Heads of Terms: Do I Need Them?
Both parties in any commercial transaction should consider the need for Heads of Terms.
The Heads of Terms document will summarise the basic points of principle that have been agreed between the parties. They should not go into detail – this will be contained in the full Sale and Purchase Agreement.
Heads of Terms: Points to cover:-
The points to cover will depend on the circumstances of each transaction but can include (though not limited to) the following;
- Parties to the transaction
- The Assets or Shares for sale, and a brief description of the transaction
- Price structure and conditions
- Any deferred consideration
- Any non-cash consideration
- Any security requirements
- An approximate timescale for implementation
- Confidentiality provisions
- Exclusivity provisions
- Costs – e.g. who will pay each party’s legal fees?
- Restrictions and non-solicitation provisions
- Applicable Law and Choice of Jurisdiction
Whilst Heads of Terms are normally expressed to be non-binding, certain clauses may be of immediate binding effect. For example, terms on Costs, Confidentiality and Exclusivity (amongst others). Care should be taken when drafting to provide for clarity here. For example, where terms are not intended to be legally binding, the use of ‘subject to contract’ should be used.

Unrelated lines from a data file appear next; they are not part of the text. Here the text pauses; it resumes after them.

{"compound": "anatase TiO2:La (4 La replacing Ti, 2 O vacancies, 8-formula-unit cell)", "system": "lowest-energy configuration in the search, zero-stress geometry, symmetry P21/c, a ≤ b along the parent anatase axes, single-domain crystal at constant strain, 0 K", "method": "r²SCAN+rVV10 with PBEsol's Born charges and ε∞", "remark": "this method missed its lab check; the anatase cell is probably only metastable; the anatase cell is partly reconstructed", "Tr(ε_static)/3": 13.5, "static dielectric tensor component εaa": 12.6, "εb(0)": 15.2, "εc(0)": 12.8}
{"compound": "TiO2 (anatase, 8 f.u. cell, 1 Zr in place of Ti)", "system": "stress-free, space group P-42m, the ideal anatase cell's axes a ≤ b, single domain at 0 K and fixed strain", "method": "r²SCAN+rVV10 with PBEsol's Born charges and ε∞", "remark": "this method missed its lab check", "Tr(ε_static)/3": 61.3, "static dielectric tensor component εaa": 79.0, "εb(0)": 79.0, "εc(0)": 25.8}
{"compound": "tetragonal (P42/nmc) ZrO2 with C on 3.12% of the cation sites", "system": "stress-free, one quasi-random Zr31CO64 cell", "method": "r²SCAN+rVV10", "remark": "this method missed its lab check; the cell is held, and may deform if free", "tr(ε^S)/3 (static, relative)": 45.3, "ε_min^S (static, smallest principal value)": 20.6, "intermediate principal component of the static permittivity tensor (clamped)": 49.1, "largest principal static relative permittivity ε^S": 66.3}
{"compound": "vacancy-compensated Gd-doped ZrO2 (monoclinic, P21/c) with 6.25% Gd on cation sites and 1.56% vacancies on O sites", "system": "in-plane cell vectors of the polar phase's (001) plane scaled by -2% biaxial strain, own orientation of lowest energy, one special quasi-random Zr30Gd2O63 cell", "method": "r²SCAN+rVV10", "remark": "not checked against measurements", "tr(ε^S)/3 (static, relative)": 18.6, "static relative permittivity perpendicular to the film plane, strain held fixed, long axis along the normal and twofold axis lying in the plane": 16.1, "mean optical dielectric constant": 4.83, "ε_min^S (static, smallest principal value)": 15.9, "intermediate principal component of the static permittivity tensor (clamped)": 19.3, "largest principal static relative permittivity ε^S": 20.4}
{"compound": "t-phase (P42/nmc) Hf0.5Zr0.5O2 with La and Ce dopants on 12.5% and 6.25% of the cation sites and compensating vacancies on 3.12% of the O sublattice", "system": "σ = 0, single SQS configuration, Hf13Zr13La4Ce2O62", "method": "HSE06", "remark": "the same calculation in r2SCAN+rVV10 missed its lab check; the tetragonal cell is distorted, and is tetragonal only on average", "tr(ε^S)/3 (static, relative)": 30.4, "ε_min^S (static, smallest principal value)": 24.9, "intermediate principal component of the static permittivity tensor (clamped)": 32.6, "largest principal static relative permittivity ε^S": 33.7}
{"compound": "BaSnO3 in its perovskite form", "system": "(001) film at +2% biaxial strain, space group Fmmm, pseudocubic axes a ≤ b, single domain at 0 K and fixed strain", "method": "LDA", "remark": "not checked against measurements; its symmetry isn't settled", "Tr(ε_static)/3": 22.0, "static out-of-plane permittivity": 18.6, "static dielectric tensor component εaa": 23.2, "εb(0)": 24.3, "εc(0)": 18.6}
{"compound": "La/Ta co-substituted Hf0.5Zr0.5O2 (monoclinic, P21/c) with cation fractions of 6.25% and 6.25%, respectively", "system": "σ = 0, single SQS configuration, Hf14Zr14La2Ta2O64", "method": "LDA", "tr(ε^S)/3 (static, relative)": 19.8, "ε_min^S (static, smallest principal value)": 16.0, "intermediate principal component of the static permittivity tensor (clamped)": 20.7, "largest principal static relative permittivity ε^S": 22.7}
{"compound": "vacancy-compensated Ca-doped HfO2 (monoclinic, P21/c) with 6.25% Ca on cation sites and 3.12% vacancies on O sites", "system": "σ = 0, single SQS configuration, Hf30Ca2O62", "method": "PBEsol", "tr(ε^S)/3 (static, relative)": 17.8, "ε_min^S (static, smallest principal value)": 15.2, "intermediate principal component of the static permittivity tensor (clamped)": 18.5, "largest principal static relative permittivity ε^S": 19.8}
{"compound": "polar orthorhombic (Pca21) ZrO2 with Y on 6.25% of the cation sites, compensating vacancies on 1.56% of the O sites and uncompensated vacancies on 1.56% of the O sites", "system": "stress-free, one quasi-random Zr30Y2O62 cell", "method": "r2SCAN", "remark": "not checked against measurements", "tr(ε^S)/3 (static, relative)": 26.6, "mean optical dielectric constant": 5.15, "static k value along the long a-axis at fixed strain": 21.8, "clamped static relative permittivity along b": 27.7, "κ along the polar axis c (static, fixed strain)": 30.3}
{"compound": "polar orthorhombic (Pca21) ZrO2 with Ge on 3.12% of the cation sites and Ti on 3.12% of the cation sites", "system": "stress-free, one quasi-random Zr30GeTiO64 cell", "method": "r2SCAN", "tr(ε^S)/3 (static, relative)": 28.3, "static k value along the long a-axis at fixed strain": 21.9, "clamped static relative permittivity along b": 31.2, "κ along the polar axis c (static, fixed strain)": 31.9}
{"compound": "t-HfO2:Gd (P42/nmc) with 6.25% Gd on the cation sublattice and 1.56% charge-compensating V_O on the O sublattice", "system": "in-plane cell vectors of the polar phase's (001) plane scaled by +2% biaxial strain, own orientation of lowest energy, one special quasi-random Hf30Gd2O63 cell", "method": "PBEsol", "remark": "the same calculation in r2SCAN+rVV10 missed its lab check; the tetragonal cell is distorted, and is tetragonal only on average", "tr(ε^S)/3 (static, relative)": 27.2, "out-of-plane static dielectric constant (constant strain, c axis in plane)": 27.9, "ε_min^S (static, smallest principal value)": 18.0, "intermediate principal component of the static permittivity tensor (clamped)": 27.6, "largest principal static relative permittivity ε^S": 36.0}
{"compound": "polar o-ZrO2 with 6.25% of the cations replaced by Ga and 1.56% of the O sites left vacant as compensation", "system": "σ = 0, single SQS configuration, Zr30Ga2O63", "method": "r2SCAN", "tr(ε^S)/3 (static, relative)": 29.0, "static k value along the long a-axis at fixed strain": 21.5, "clamped static relative permittivity along b": 29.1, "κ along the polar axis c (static, fixed strain)": 36.5}
{"compound": "monoclinic (P21/c) ZrO2 with Ga on 6.25% of the cation sites and compensating vacancies on 1.56% of the O sites", "system": "clamped to the polar phase's (001) plane at +2% biaxial strain, in its own lowest orientation, one quasi-random Zr30Ga2O63 cell", "method": "r2SCAN", "remark": "not checked against measurements", "tr(ε^S)/3 (static, relative)": 19.8, "static permittivity normal to the film at fixed strain, with its long axis in the film's plane and its twofold axis in the film's plane": 22.1, "mean optical dielectric constant": 4.76, "ε_min^S (static, smallest principal value)": 16.8, "intermediate principal component of the static permittivity tensor (clamped)": 20.1, "largest principal static relative permittivity ε^S": 22.4}
{"compound": "t-Hf0.5Zr0.5O2:Ba (P42/nmc) with 6.25% Ba on the cation sublattice and 3.12% charge-compensating V_O on the O sublattice", "system": "in-plane cell vectors of the polar phase's (111) plane scaled by +2% biaxial strain, own orientation of lowest energy, one special quasi-random Hf15Zr15Ba2O62 cell", "method": "LDA", "remark": "the same calculation in r2SCAN+rVV10 missed its lab check; the tetragonal cell is distorted, and is tetragonal only on average", "tr(ε^S)/3 (static, relative)": 33.2, "strain-clamped static relative permittivity normal to the film, c axis at about 55° to the normal": 26.9, "ε_min^S (static, smallest principal value)": 25.9, "intermediate principal component of the static permittivity tensor (clamped)": 28.6, "largest principal static relative permittivity ε^S": 45.2}
{"compound": "monoclinic (P21/c) Hf0.5Zr0.5O2 with Yb on 6.25% of the cation sites and compensating vacancies on 1.56% of the O sites", "system": "stress-free, one quasi-random Hf15Zr15Yb2O63 cell", "method": "r²SCAN+rVV10", "tr(ε^S)/3 (static, relative)": 18.2, "ε_min^S (static, smallest principal value)": 15.2, "intermediate principal component of the static permittivity tensor (clamped)": 19.1, "largest principal static relative permittivity ε^S": 20.3}
{"compound": "HfO2 in the monoclinic P21/c structure, cation sublattice 6.25% occupied by W and 3.12% vacant to compensate the dopant charge", "system": "σ = 0, single SQS configuration, Hf29W2O64", "method": "PBEsol", "tr(ε^S)/3 (static, relative)": 19.1, "ε_min^S (static, smallest principal value)": 16.3, "intermediate principal component of the static permittivity tensor (clamped)": 19.9, "largest principal static relative permittivity ε^S": 21.0}
{"compound": "B1 MgO", "system": "(001) film clamped to the lattice of VN, space group I4/mmm, pseudocubic axes a ≤ b, single domain at 0 K and fixed strain", "method": "r²SCAN+rVV10 with PBEsol's Born charges and ε∞", "remark": "not checked against measurements; r2SCAN+rVV10 misses the rise in permittivity seen in real (Be,Mg)O films", "Tr(ε_static)/3": 9.10, "static out-of-plane permittivity": 12.0, "static dielectric tensor component εaa": 7.66, "εb(0)": 7.66, "εc(0)": 12.0}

First-principles data

formula & space group & system & theory & remark & result \\
\hline
Mg7YZn5 & Cm & - & rev-vdW-DF2 & - & average DOS within approximately ±0.4 eV of the Fermi level 0.312 states/eV per atom \\
Mg3RhAg2 & P4/mmm & Mn substituting for Mg (13-fold site), 1 in 12 & r2SCAN+rVV10 & - & average DOS within approximately ±0.4 eV of the Fermi level 0.297 states/eV per atom; spin polarization near the Fermi level 1.53 %; net μ_spin per cell 4.253 Bohr magnetons; maximum local spin moment 4.122 Bohr magnetons \\
calcium nickel nitride & P4_2/mmc & Co dopant on a Ni site (CoNi), 1 in every 8 substituted & DFT-r2SCAN & - & average DOS within approximately ±0.4 eV of the Fermi level 0.438 states/eV per atom; spin polarization near the Fermi level 7.57 %; maximum local spin moment 1.200 Bohr magnetons \\
Al2PZr6 & P-62m & (10-10) facet, t_film = 19.5 Å & DFT-PBEsol & - & vacuum work function 3.81 eV \\
GeSc4Te4 & C2/m & (110) facet, t_film = 7.6 Å & DFT (LDA) & - & EA 4.31 eV \\
Ga5HfMn2 & C2/m & Ta dopant on a Hf site (TaHf), 1 in every 4 substituted & DFT-PBEsol & doubtful: it relaxed to a cell whose proportions differ from the given one's by over 8% & average DOS within approximately ±0.4 eV of the Fermi level 0.422 states/eV per atom; spin polarization near the Fermi level -14.37 %; net μ_spin per cell 18.12 Bohr magnetons; maximum local spin moment 2.323 Bohr magnetons \\
epsilon-tantalum nitride & P-62m & Na dopant on a Ta site (NaTa) (6-fold site), 1 in every 18 substituted & PET-OMat-S (machine-learned potential) & - & ΔE_sub 2.50 eV \\
BiIn3Se6 & P2_1/m & (010) facet, t_film = 6.2 Å & DFT-r2SCAN & - & EA 4.71 eV \\
PdNi2Sn & P4/mmm & Cd substituting for Pd, 1 in 8 & PET-OMAD-S (machine-learned potential) & - & ΔE_sub 1.15 eV \\
C3HfNbW & P3m1 & - & rev-vdW-DF2 & - & average DOS within approximately ±0.4 eV of the Fermi level 0.350 states/eV per atom \\
BCaPdPt3 & P6/mmm & Au dopant on a Pd site (AuPd), 1 in every 6 substituted & TM & - & average DOS within approximately ±0.4 eV of the Fermi level 0.427 states/eV per atom \\
Ga3Al5P2As6 & R3m & In substituting for Al (site 4 of 5), 1 in 15 & WC & doubtful: it includes the strain energy of another functional's geometry & ΔE_sub 0.69 eV \\
Al6CoGa2 & Immm & (001) facet, t_film = 18.7 Å & TM & - & calculated band-gap energy 0.00 eV \\
La6Ir2CoAu & R3 & Ag substituting for Ir (next to 1 Au and 6 La), 1 in 6 & DFT-HSE06 & - & ΔE_sub 1.58 eV \\
CrPd14Te & P4/mmm & neutral Pd vacancy (site 5 of 5), 32-atom cell, from the pure elements & DFT-HSE06 & doubtful: it includes the strain energy of another functional's geometry & formation enthalpy 0.87 eV \\
Pb4Si4Ge5C3 & Imm2 & - & vdW-DF2 & doubtful: it relaxed to a cell whose proportions differ from the given one's by over 8% & E_form 0.48 eV/atom \\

First-principles data

## (0001) surface of β-Si3N4 covered by 6.0 NH2 and 6.0 NH per nm², reaction N-Hf(C5H5)(NMe2)2* + N2H4 → N-Hf(C5H5)(NMe2)(NHNH2)* + HNMe2 (co-reactant's ligand exchange; following N-H* + HfCp(NMe2)3 → N-Hf(C5H5)(NMe2)2* + HNMe2; the grafted Hf is bonded to one NH of the surface), 1.50 nm² cell
r²SCAN+rVV10 results
H-N distance at the transition state (a bond that the reaction forms): 1.24 Å
Hf-N distance at the transition state (a bond that the reaction forms): 2.39 Å
N-H distance at the transition state (a bond that the reaction breaks): 1.32 Å
Hf-N distance at the transition state (a bond that the reaction breaks): 2.33 Å
lower bound on the transition state's imaginary frequency: 990 cm-1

DFT results

## Pd2AuTe6 in P-31m, ordered P-31m structure with 33% unlike-atom pairs
HISS results
remark: doubtful: it includes the strain energy of another functional's geometry
energy per atom referenced to the P-31m-ordered phase with 67% unlike pairs: 7.536 meV per atom

## Mn2GeBr6 in P-31c
MACE-MPA-0 (machine-learned potential) results
remark: doubtful: it includes the strain energy of another functional's geometry
energy per atom referenced to the P-31m-ordered phase with 67% unlike pairs: 1.558 meV per atom

## Li2WF6 in P-31m, ordered P-31m structure with 33% unlike-atom pairs
OFR2 results
remark: doubtful: it includes the strain energy of another functional's geometry
energy per atom referenced to the P-31m-ordered phase with 67% unlike pairs: 476.7 meV per atom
First-principles data

Calculations on a N3≡Si• dangling bond near the Si₃N₄/GaN(1-100) interface (5.0 Å into the amorphous Si3N4 from interface 2, total charge 0, reaction: Si• + H2 → Si-H + H) with r²SCAN+rVV10 (remark: one path at one site in one model; the released atom ends up bonded, not free; an end point may not be fully relaxed; the bonds that change differ from those named; more than one step, with one saddle converged; not checked against measurements) yield an activation energy of the forward reaction of 0.41 eV.

With HSE06, we obtain for missing O atom near the interface of amorphous HfO₂ with amorphous InGaZn₄O₇ (6.7 Å into the amorphous InGaZn4O7 from interface 1, total charge 0, reaction: the O vacancy + H2 → 2 H on its cations) (remark: one path at one site in one model; not checked against measurements) an activation energy of the forward reaction of 1.48 eV, a backward barrier of 0.72 eV and a ΔE = E_final − E_initial of 0.76 eV.

Calculations on an undercoordinated Si atom with one dangling bond and one bond each to Ge, O and Si in the vicinity of the interface of SiO₂ with strained Si₀.₅Ge₀.₅(001) lattice-matched to Si (0.7 Å into the Si0.5Ge0.5 from interface 2, total charge 0, reaction: Si• + H2O → Si-OH + H) with HSE06 (remark: one path at one site in one model; the released atom ends up bonded, not free; not checked against measurements) yield an activation energy of the forward reaction of 0.10 eV, a backward barrier of 1.01 eV and a ΔE = E_final − E_initial of -0.91 eV.

With r2SCAN, we obtain for a Si dangling bond (backed by two Si and one O) near the interface of HfO2/SiO2 on Si(001) (0.5 Å into the Si from interface 4, the lower (001) face of Si against SiO2, total charge 0, reaction: Si• + H2 → Si-H + H) (remark: one path at one site in one model; the released atom ends up bonded, not free; the same calculation in HSE06 missed its lab check) an activation energy of the forward reaction of 1.01 eV.

With HISS, we obtain for a regular Si-O bond near the interface of orthorhombic Hf0.5Zr0.5O2(100) on amorphous SiO2 (0.6 Å into the amorphous SiO2 from interface 1, total charge 0, reaction: among the atoms of Si-O + HF, a step that breaks Hf-O, Hf-O, Si-O, Si-F and O-H and forms Hf-O, Hf-O, Si-F, Si-O and O-H) (remark: one path at one site in one model; a more direct path may be much lower; may include a change elsewhere in the stack; more than one step, with one saddle converged; not checked against measurements) an activation energy of the forward reaction of 2.27 eV and a backward barrier of 0.19 eV.

With HSE06, we obtain for a Ga dangling bond (two As and one O neighbours) near the interface of Al₂O₃ on Ga-terminated GaAs(001) (0.8 Å into the GaAs from interface 1, the upper cation-terminated (001) face of GaAs against Al2O3, total charge 0, reaction: Ga-H + HF → Ga-F + H2) (remark: one path at one site in one model; the start was held apart, and is no minimum; a doubtful saddle; no saddle lies above both ends; not checked against measurements) an activation energy of the forward reaction of 0.00 eV.

With r2SCAN, we obtain for an O vacancy near the interface of amorphous Al2O3 on amorphous InGa3Zn2O8 (1.7 Å into the amorphous InGa3Zn2O8 from interface 2, total charge 0, reaction: the O vacancy + H2 → 2 H on its cations) (remark: one path at one site in one model; more than one step, with one saddle converged; not checked against measurements) an activation energy of the forward reaction of 1.07 eV and a backward barrier of 1.19 eV.

Calculations on threefold-coordinated Si with back bonds to one Ge, one O and one Si near the interface of HfO₂/SiO₂ on Si-strained Si₀.₅Ge₀.₅(001) (0.7 Å into the Si0.5Ge0.5 from interface 1, the upper (001) face of Si0.5Ge0.5 against SiO2, total charge 0, reaction: Si• + H2 → Si-H + H) with HSE06 (remark: one path at one site in one model; the released atom ends up bonded, not free; this method missed its lab check) yield an activation energy of the forward reaction of 0.90 eV, a backward barrier of 0.72 eV and a ΔE = E_final − E_initial of 0.18 eV.

Calculations on a Si dangling bond (backed by three Si, a model of the Pb1 centre) near the interface of Si(001)/Si₄O₅N₂ system (1.0 Å into the Si from interface 2, total charge +1, reaction: Si-H + H on an anion → bare Si + H2) with r2SCAN (remark: one path at one site in one model; the H2 is bound to the site; the same calculation in HSE06 missed its lab check) yield an activation energy of the forward reaction of 0.48 eV, a backward barrier of 0.12 eV and a ΔE = E_final − E_initial of 0.36 eV.

With HSE06, we obtain for a regular Si-Si bond near the interface of SiO2 on Si0.75Ge0.25(001) strained to Si (1.6 Å into the Si0.75Ge0.25 from interface 1, total charge 0, reaction: Si-Si + HCl → Si-Cl + H-Si) (remark: one path at one site in one model; more than one step, with one saddle converged; not checked against measurements) an activation energy of the forward reaction of 1.49 eV and a backward barrier of 1.00 eV.

With r²SCAN+rVV10, we obtain for host In-O bond close to the interface of an amorphous Al₂O₃ film on amorphous InGaZnO₄ (3.3 Å into the amorphous InGaZnO4 from interface 2, total charge 0, reaction: In-O + HF → In-F + H-O) (remark: one path at one site in one model; the start was held apart, and is no minimum; the start is hardly a minimum; more than one step, with one saddle converged; the path dips below its start; not checked against measurements) an activation energy of the forward reaction of 0.01 eV.

Calculations on host Al-O bond close to the interface of an amorphous Al₂O₃ film on amorphous In₃GaZn₂O₈ (0.0 Å into the amorphous Al2O3 from interface 1, total charge 0, reaction: among the atoms of Al-O + H2, a step that breaks In-O, In-O, Zn-O, O-Al, O-Al, Al-O and H-H and forms Ga-H, Ga-O, In-H, Zn-O, Zn-O, O-Al, O-H and Al-O) with HISS (remark: one path at one site in one model; a more direct path may be much lower; may include a change elsewhere in the stack; more than one step, with one saddle converged; not checked against measurements) yield an activation energy of the forward reaction of 2.62 eV and a backward barrier of 2.08 eV.

Calculations on a Si dangling bond (backed by two Ge and one O) near the interface of HfO2/SiO2 on Si0.75Ge0.25(001) strained to Si (0.4 Å into the Si0.75Ge0.25 from interface 4, the lower (001) face of Si0.75Ge0.25 against SiO2, total charge 0, reaction: Si-H → bare Si + H in a nearby bond) with HISS (remark: one path at one site in one model; the bonds that change differ from those named; the same calculation in HSE06 missed its lab check) yield an activation energy of the forward reaction of 3.19 eV, a backward barrier of 1.32 eV and a ΔE = E_final − E_initial of 1.87 eV.

With r2SCAN, we obtain for germanium dangling bond with two Ge neighbors and one O neighbor, near the interface between Ge(001) and Al₂O₃ (0.9 Å into the Ge from interface 1, the upper (001) face of Ge against Al2O3, total charge +1, reaction: Ge-H + H on an anion → bare Ge + H2) (remark: one path at one site in one model; not checked against measurements) an activation energy of the forward reaction of 1.66 eV.

With HISS, we obtain for a Ge dangling bond (back-bonds to two Ge and one Si) near the interface of SiO₂ on strain-relaxed Si₀.₂₅Ge₀.₇₅(001) (0.5 Å into the Si0.25Ge0.75 from interface 2, total charge 0, reaction: Ge• + H2O → Ge-OH + H) (remark: one path at one site in one model; the released atom ends up bonded, not free; not checked against measurements) an activation energy of the forward reaction of 1.69 eV, a backward barrier of 1.01 eV and a ΔE = E_final − E_initial of 0.68 eV.

With HISS, we obtain for silicon dangling bond with two Si neighbors and one O neighbor, near the interface between Si(001) and SiO₂ (1.2 Å into the Si from interface 1, total charge -1, reaction: Si-H → H in one of that atom's back bonds) (remark: one path at one site in one model; a carrier stays in the bands, so the reacting atoms have another charge; the same calculation in HSE06 missed its lab check) an activation energy of the forward reaction of 2.27 eV, a backward barrier of 0.17 eV and a ΔE = E_final − E_initial of 2.11 eV.

Calculations on an O vacancy near the interface of amorphous HfO2 on amorphous Al2O3 (1.9 Å into the amorphous Al2O3 from interface 1, total charge 0, reaction: the O vacancy + H2 → 2 H on its cations) with r2SCAN (remark: one path at one site in one model; not checked against measurements) yield an activation energy of the forward reaction of 0.80 eV, a backward barrier of 2.05 eV and a ΔE = E_final − E_initial of -1.26 eV.

Calculations on a germanium dangling bond backed by three germanium atoms near the interface between nitrided GeO₂ and (001) germanium (0.9 Å into the Ge from interface 2, total charge 0, reaction: Ge• + H2 → Ge-H + H) with LC-ωPBE (remark: one path at one site in one model; the released atom ends up bonded, not free; not checked against measurements) yield an activation energy of the forward reaction of 1.47 eV, a backward barrier of 0.78 eV and a ΔE = E_final − E_initial of 0.69 eV.

With HISS, we obtain for missing O atom near the interface of amorphous HfO₂ with amorphous In₂O₃ (0.7 Å into the amorphous HfO2 from interface 2, total charge +1, reaction: H in the O vacancy → the vacancy + H on a nearby anion) (remark: one path at one site in one model; may include a change elsewhere in the stack; not checked against measurements) an activation energy of the forward reaction of 2.12 eV.

Calculations on a near-interface Si dangling bond with two C and one N back-bonds at nitrided SiO$_{2}$ on 4H-SiC(11$\bar{2}$0) (0.6 Å into the 4H-SiC from interface 1, total charge +1, reaction: Si-H + H in a bond of the channel → bare Si + H2) with r2SCAN (remark: one path at one site in one model; the bonds that change differ from those named; the same calculation in HSE06 missed its lab check) yield an activation energy of the forward reaction of 0.78 eV, a backward barrier of 0.98 eV and a ΔE = E_final − E_initial of -0.20 eV.

Calculations on missing O atom near the interface of amorphous ZrO₂ with amorphous Al₂O₃ (1.8 Å into the amorphous ZrO2 from interface 1, total charge +1, reaction: H in the O vacancy → the vacancy + H on a nearby anion) with r2SCAN (remark: one path at one site in one model; an end point may not be fully relaxed; not checked against measurements) yield an activation energy of the forward reaction of 3.13 eV.

Calculations on missing O atom near the interface of amorphous SiO₂ with amorphous InGaZnO₄ (0.8 Å into the amorphous InGaZnO4 from interface 1, total charge 0, reaction: among the atoms of the O vacancy + H2, a step that breaks Ga-H, In-O, In-O, In-Si and O-H and forms Ga-H, In-O, In-O and Si-H) with HSE06 (remark: one path at one site in one model; a more direct path may be much lower; not checked against measurements) yield an activation energy of the forward reaction of 1.47 eV and a backward barrier of 1.67 eV.

With r2SCAN, we obtain for near-interface O vacancy in Al₂O₃/GaN(0001) (4.8 Å into the amorphous Al2O3 from interface 1, the Ga face, (0001), of GaN against Al2O3, total charge 0, reaction: the O vacancy + H2 → 2 H on its cations) (remark: one path at one site in one model; not checked against measurements) an activation energy of the forward reaction of 0.98 eV, a backward barrier of 2.14 eV and a ΔE = E_final − E_initial of -1.16 eV.

Calculations on a regular O atom near the interface of amorphous Al2O3 on β-Ga2O3(-201) (2.6 Å into the amorphous Al2O3 from interface 2, total charge +1, reaction: O-H → H on another O, sought towards the channel's middle) with HISS (remark: one path at one site in one model; not checked against measurements) yield an activation energy of the forward reaction of 0.20 eV.

Calculations on a near-interface N-Si2 dangling bond in the Si₃N₄/Si(001) system (1.6 Å into the amorphous Si3N4 from interface 1, total charge 0, reaction: N• + H2 → N-H + H) with RPBE (remark: one path at one site in one model; the bonds that change differ from those named; not checked against measurements) yield an activation energy of the forward reaction of 1.19 eV, a backward barrier of 0.58 eV and a ΔE = E_final − E_initial of 0.61 eV.

With HISS, we obtain for Si DB with N_2O backbonding near the Si₂N₂O/Si(001) interface (3.5 Å into the amorphous Si2N2O from interface 1, total charge +1, reaction: among the atoms of Si-H + H on an anion, a step that breaks O-H and forms H-H) (remark: one path at one site in one model; a more direct path may be much lower; the H2 is bound to the site; not checked against measurements) an activation energy of the forward reaction of 0.76 eV.

Calculations on an O vacancy near the interface of Hf₀.₅Zr₀.₅O₂/SiO₂ on Si(001) (4.6 Å into the amorphous Hf0.5Zr0.5O2 from interface 2, the first interface of SiO2 with Hf0.5Zr0.5O2, total charge +1, reaction: H in the O vacancy → the vacancy + H on a nearby anion) with r2SCAN (remark: one path at one site in one model; an end point may not be fully relaxed; the reactants have a lower arrangement; not checked against measurements) yield an activation energy of the forward reaction of 1.89 eV.

With HSE06, we obtain for missing O atom near the interface of amorphous Y₂O₃ with amorphous SiO₂ (0.7 Å into the amorphous Y2O3 from interface 1, total charge +1, reaction: H in the O vacancy → the vacancy + H on a nearby anion) (remark: one path at one site in one model; not checked against measurements) an activation energy of the forward reaction of 2.73 eV.

Calculations on a •N≡Si2Ga center near the Si₃N₄ interface with polar Al₀.₂₅Ga₀.₇₅N surfaces (1.1 Å into the amorphous Si3N4 from interface 1, the metal face, (0001), of Al0.25Ga0.75N against Si3N4, total charge 0, reaction: N• + H2 → N-H + H) with HISS (remark: one path at one site in one model; the released atom ends up bonded, not free; not checked against measurements) yield an activation energy of the forward reaction of 0.17 eV, a backward barrier of 2.04 eV and a ΔE = E_final − E_initial of -1.87 eV.

With HSE06, we obtain for a regular O atom near the interface of amorphous HfO2 on amorphous InGa3Zn2O8 (0.9 Å into the amorphous HfO2 from interface 2, total charge +1, reaction: O-H → H on another O, sought towards the channel's middle) (remark: one path at one site in one model; the reactants have a lower arrangement; not checked against measurements) an activation energy of the forward reaction of 0.52 eV and a ΔE = E_final − E_initial of -0.20 eV.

If certain terms are to be legally binding, the Heads of Terms should either be executed as a deed, or consideration will need to be paid (at least a nominal amount i.e. £1).
You should seek advice if you are not fully aware of the various legal implications which may be created when signing Heads of Terms.
Heads of Terms: Advantages and Disadvantages
Perhaps the biggest advantage lies in structuring the deal and providing a frame work for legal representatives to follow. However, this in itself could be a disadvantage, i.e. perhaps having less flexibility to progress the transaction.
Heads of Terms may have particular advantages and disadvantages depending on the individual circumstances of the proposed transaction and so you should seek advice if you are unsure of the implications of signing Heads of Terms.